● **Assignment**
When you output the entries, begin with the first line and end with the line containing "the gas-phase reaction Al(CH3CH(CH2)CH3)2(MeCp)", keeping each line exactly as it is.

++++++++

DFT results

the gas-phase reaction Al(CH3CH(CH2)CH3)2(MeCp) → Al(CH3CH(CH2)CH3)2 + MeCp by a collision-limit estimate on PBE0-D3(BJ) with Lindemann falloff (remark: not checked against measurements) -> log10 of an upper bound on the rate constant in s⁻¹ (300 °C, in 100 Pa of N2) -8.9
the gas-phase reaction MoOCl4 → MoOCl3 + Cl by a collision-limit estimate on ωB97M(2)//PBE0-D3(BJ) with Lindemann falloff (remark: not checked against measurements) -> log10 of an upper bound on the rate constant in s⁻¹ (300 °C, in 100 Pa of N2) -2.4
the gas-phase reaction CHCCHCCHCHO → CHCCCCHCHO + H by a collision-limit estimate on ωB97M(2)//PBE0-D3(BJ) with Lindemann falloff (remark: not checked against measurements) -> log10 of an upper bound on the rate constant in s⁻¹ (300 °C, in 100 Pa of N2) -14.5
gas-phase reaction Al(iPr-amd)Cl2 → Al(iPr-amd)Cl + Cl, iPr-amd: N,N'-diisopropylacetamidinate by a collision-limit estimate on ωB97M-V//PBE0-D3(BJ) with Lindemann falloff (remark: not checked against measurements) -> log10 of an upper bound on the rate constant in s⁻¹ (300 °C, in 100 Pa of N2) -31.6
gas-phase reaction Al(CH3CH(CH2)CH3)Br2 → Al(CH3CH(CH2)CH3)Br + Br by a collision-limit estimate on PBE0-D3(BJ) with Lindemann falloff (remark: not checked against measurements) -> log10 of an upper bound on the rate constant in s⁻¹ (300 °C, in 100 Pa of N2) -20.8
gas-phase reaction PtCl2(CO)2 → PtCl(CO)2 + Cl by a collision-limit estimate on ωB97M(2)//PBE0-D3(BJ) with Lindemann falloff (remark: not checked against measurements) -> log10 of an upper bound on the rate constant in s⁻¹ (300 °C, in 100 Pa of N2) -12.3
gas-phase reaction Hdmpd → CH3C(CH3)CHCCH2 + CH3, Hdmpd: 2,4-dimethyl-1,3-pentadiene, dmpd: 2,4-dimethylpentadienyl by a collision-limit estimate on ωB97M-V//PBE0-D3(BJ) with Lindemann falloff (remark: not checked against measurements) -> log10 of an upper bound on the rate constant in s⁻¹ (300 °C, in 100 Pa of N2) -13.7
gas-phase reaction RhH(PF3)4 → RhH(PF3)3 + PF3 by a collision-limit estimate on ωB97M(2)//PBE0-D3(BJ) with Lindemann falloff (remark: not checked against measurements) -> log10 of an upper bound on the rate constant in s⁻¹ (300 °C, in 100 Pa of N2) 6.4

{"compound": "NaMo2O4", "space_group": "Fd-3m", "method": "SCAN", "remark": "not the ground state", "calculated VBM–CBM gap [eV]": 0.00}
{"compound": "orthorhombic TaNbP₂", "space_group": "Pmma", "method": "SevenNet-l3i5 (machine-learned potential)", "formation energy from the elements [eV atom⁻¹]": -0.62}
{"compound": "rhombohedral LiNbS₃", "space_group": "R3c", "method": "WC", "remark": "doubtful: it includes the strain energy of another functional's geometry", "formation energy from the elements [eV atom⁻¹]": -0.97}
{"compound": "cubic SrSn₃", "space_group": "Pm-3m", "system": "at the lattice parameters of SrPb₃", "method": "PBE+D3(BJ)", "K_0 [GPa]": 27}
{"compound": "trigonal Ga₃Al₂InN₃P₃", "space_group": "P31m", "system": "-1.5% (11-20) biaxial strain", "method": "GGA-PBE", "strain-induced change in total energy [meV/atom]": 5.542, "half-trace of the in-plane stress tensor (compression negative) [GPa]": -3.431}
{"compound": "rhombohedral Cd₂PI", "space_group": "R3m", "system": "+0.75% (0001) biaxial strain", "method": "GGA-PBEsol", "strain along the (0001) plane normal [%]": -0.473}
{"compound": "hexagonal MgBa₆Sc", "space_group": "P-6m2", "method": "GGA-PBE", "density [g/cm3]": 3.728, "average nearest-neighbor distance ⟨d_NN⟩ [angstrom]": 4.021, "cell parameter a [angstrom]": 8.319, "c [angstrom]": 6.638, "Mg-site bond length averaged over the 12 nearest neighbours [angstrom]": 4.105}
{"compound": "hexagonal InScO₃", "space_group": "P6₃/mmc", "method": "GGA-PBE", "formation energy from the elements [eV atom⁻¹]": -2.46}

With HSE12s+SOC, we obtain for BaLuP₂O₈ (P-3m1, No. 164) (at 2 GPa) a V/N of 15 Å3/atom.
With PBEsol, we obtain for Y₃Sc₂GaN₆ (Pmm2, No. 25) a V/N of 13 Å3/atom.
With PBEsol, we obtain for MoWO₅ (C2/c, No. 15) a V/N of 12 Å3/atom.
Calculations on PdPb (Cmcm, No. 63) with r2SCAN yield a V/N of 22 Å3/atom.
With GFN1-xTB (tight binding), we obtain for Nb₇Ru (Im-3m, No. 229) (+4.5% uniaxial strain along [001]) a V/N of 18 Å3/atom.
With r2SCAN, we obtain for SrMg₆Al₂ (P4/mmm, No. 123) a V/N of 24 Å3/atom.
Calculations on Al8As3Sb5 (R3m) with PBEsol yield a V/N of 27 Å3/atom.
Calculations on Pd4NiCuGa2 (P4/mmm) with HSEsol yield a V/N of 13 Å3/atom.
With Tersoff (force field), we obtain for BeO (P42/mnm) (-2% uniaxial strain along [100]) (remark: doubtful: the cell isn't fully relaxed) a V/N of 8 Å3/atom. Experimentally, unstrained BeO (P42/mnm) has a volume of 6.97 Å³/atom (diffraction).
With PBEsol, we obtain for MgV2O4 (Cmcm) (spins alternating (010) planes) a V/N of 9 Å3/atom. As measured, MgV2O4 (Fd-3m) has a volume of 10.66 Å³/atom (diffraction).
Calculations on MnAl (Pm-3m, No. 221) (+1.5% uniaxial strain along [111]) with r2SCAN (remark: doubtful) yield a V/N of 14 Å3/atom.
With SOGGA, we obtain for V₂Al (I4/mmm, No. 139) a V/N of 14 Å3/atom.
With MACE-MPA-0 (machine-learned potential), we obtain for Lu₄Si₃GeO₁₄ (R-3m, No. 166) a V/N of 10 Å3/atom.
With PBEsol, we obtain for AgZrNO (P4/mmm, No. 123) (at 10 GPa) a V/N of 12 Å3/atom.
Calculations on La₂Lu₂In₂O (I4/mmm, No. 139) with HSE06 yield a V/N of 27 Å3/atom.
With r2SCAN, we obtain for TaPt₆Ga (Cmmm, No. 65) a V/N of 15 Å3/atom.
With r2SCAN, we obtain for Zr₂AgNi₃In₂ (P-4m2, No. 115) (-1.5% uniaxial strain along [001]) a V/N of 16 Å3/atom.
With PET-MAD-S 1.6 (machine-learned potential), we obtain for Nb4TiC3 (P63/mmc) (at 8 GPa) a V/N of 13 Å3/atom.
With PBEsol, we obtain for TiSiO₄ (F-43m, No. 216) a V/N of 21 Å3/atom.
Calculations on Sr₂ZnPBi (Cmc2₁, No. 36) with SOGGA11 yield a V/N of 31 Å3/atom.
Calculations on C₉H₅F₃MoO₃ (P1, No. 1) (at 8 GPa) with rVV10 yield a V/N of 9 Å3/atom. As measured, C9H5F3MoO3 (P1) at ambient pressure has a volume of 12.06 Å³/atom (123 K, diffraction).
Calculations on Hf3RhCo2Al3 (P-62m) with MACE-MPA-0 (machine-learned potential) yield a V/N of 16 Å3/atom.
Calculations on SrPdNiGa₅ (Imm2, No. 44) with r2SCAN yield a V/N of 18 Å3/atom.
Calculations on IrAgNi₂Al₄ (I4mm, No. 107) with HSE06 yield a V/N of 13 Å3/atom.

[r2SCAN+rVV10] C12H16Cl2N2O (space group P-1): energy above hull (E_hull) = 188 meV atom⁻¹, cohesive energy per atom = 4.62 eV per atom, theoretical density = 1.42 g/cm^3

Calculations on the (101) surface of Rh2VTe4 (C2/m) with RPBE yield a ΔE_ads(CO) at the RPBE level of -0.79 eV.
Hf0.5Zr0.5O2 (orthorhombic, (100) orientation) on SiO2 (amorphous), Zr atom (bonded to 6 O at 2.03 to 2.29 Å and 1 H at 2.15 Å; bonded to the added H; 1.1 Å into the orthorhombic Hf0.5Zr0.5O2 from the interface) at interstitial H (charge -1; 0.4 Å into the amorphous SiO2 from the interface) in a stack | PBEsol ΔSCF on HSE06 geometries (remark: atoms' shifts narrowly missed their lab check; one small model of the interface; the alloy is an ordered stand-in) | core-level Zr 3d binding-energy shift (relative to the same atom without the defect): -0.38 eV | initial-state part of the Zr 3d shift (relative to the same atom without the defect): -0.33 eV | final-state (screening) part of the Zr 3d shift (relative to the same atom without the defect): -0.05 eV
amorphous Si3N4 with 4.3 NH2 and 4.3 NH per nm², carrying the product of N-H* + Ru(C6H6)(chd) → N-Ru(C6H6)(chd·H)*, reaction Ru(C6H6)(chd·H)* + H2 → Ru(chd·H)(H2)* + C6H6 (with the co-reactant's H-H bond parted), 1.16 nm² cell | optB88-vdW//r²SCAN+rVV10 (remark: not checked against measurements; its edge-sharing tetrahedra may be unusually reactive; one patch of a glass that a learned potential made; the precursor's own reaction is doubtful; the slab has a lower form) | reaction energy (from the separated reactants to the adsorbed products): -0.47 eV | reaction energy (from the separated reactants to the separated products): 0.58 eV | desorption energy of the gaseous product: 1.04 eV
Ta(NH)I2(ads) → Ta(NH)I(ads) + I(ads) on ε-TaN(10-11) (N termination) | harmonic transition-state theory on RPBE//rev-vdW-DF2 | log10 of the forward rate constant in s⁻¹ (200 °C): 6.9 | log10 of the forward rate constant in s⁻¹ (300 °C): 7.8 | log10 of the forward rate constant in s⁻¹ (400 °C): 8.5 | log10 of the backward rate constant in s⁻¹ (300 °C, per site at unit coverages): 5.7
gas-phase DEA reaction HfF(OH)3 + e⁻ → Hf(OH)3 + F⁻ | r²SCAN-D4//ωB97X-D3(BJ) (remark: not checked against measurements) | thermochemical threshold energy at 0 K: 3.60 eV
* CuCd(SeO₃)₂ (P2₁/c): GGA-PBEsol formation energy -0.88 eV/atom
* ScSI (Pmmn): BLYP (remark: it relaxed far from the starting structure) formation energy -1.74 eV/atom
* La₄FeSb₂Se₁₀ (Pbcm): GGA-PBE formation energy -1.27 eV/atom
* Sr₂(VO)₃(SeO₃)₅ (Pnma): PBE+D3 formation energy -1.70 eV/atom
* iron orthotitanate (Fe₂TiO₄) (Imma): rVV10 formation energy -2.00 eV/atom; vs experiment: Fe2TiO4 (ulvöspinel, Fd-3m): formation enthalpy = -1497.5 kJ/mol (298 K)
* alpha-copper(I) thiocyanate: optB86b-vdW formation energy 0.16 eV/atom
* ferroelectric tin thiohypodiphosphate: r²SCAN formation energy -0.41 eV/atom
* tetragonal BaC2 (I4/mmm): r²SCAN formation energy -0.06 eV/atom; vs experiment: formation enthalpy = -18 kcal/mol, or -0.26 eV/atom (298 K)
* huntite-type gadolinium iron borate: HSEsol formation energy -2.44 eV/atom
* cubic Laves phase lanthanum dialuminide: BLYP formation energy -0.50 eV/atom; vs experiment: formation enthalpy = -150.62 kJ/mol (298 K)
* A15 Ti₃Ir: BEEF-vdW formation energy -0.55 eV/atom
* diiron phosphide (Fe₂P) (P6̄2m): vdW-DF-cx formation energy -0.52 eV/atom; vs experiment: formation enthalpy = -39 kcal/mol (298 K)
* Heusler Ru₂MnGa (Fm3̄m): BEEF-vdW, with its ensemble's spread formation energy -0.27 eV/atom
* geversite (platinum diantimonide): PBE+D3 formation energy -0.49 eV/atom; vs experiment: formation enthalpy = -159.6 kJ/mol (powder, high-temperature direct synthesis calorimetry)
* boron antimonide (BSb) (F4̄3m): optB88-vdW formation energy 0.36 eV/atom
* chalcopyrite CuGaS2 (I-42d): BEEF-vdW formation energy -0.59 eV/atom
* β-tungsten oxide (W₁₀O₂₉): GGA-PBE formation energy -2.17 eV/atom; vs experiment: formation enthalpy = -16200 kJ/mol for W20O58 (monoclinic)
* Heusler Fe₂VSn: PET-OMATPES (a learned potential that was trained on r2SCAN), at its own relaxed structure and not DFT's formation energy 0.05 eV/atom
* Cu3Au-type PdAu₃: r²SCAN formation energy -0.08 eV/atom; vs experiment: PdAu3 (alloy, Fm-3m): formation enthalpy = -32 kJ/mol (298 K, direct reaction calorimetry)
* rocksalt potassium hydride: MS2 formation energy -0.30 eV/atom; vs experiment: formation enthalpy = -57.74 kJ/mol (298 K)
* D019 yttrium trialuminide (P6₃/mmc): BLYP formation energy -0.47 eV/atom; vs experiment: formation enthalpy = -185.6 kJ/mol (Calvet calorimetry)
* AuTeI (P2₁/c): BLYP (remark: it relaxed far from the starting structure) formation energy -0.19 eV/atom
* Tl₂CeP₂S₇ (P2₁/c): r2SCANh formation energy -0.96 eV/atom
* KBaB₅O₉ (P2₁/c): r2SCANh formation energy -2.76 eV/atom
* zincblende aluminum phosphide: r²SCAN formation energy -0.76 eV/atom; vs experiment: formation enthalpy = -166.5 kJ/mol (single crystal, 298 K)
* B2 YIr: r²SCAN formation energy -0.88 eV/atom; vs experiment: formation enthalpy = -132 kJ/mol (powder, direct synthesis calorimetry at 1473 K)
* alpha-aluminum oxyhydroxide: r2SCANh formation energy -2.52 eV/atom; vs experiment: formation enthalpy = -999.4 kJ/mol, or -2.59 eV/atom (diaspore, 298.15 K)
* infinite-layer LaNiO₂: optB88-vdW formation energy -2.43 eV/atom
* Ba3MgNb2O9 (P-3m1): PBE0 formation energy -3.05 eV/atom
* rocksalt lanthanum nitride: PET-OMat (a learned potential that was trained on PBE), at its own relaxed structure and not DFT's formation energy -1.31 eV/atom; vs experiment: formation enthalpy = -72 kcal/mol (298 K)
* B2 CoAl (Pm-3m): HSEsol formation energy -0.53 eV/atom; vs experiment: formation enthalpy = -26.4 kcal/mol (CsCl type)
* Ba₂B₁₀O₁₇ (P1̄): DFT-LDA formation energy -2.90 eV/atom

++++++++

● **The answer**
DFT results

the gas-phase reaction Al(CH3CH(CH2)CH3)2(MeCp) → Al(CH3CH(CH2)CH3)2 + MeCp by a collision-limit estimate on PBE0-D3(BJ) with Lindemann falloff (remark: not checked against measurements) -> log10 of an upper bound on the rate constant in s⁻¹ (300 °C, in 100 Pa of N2) -8.9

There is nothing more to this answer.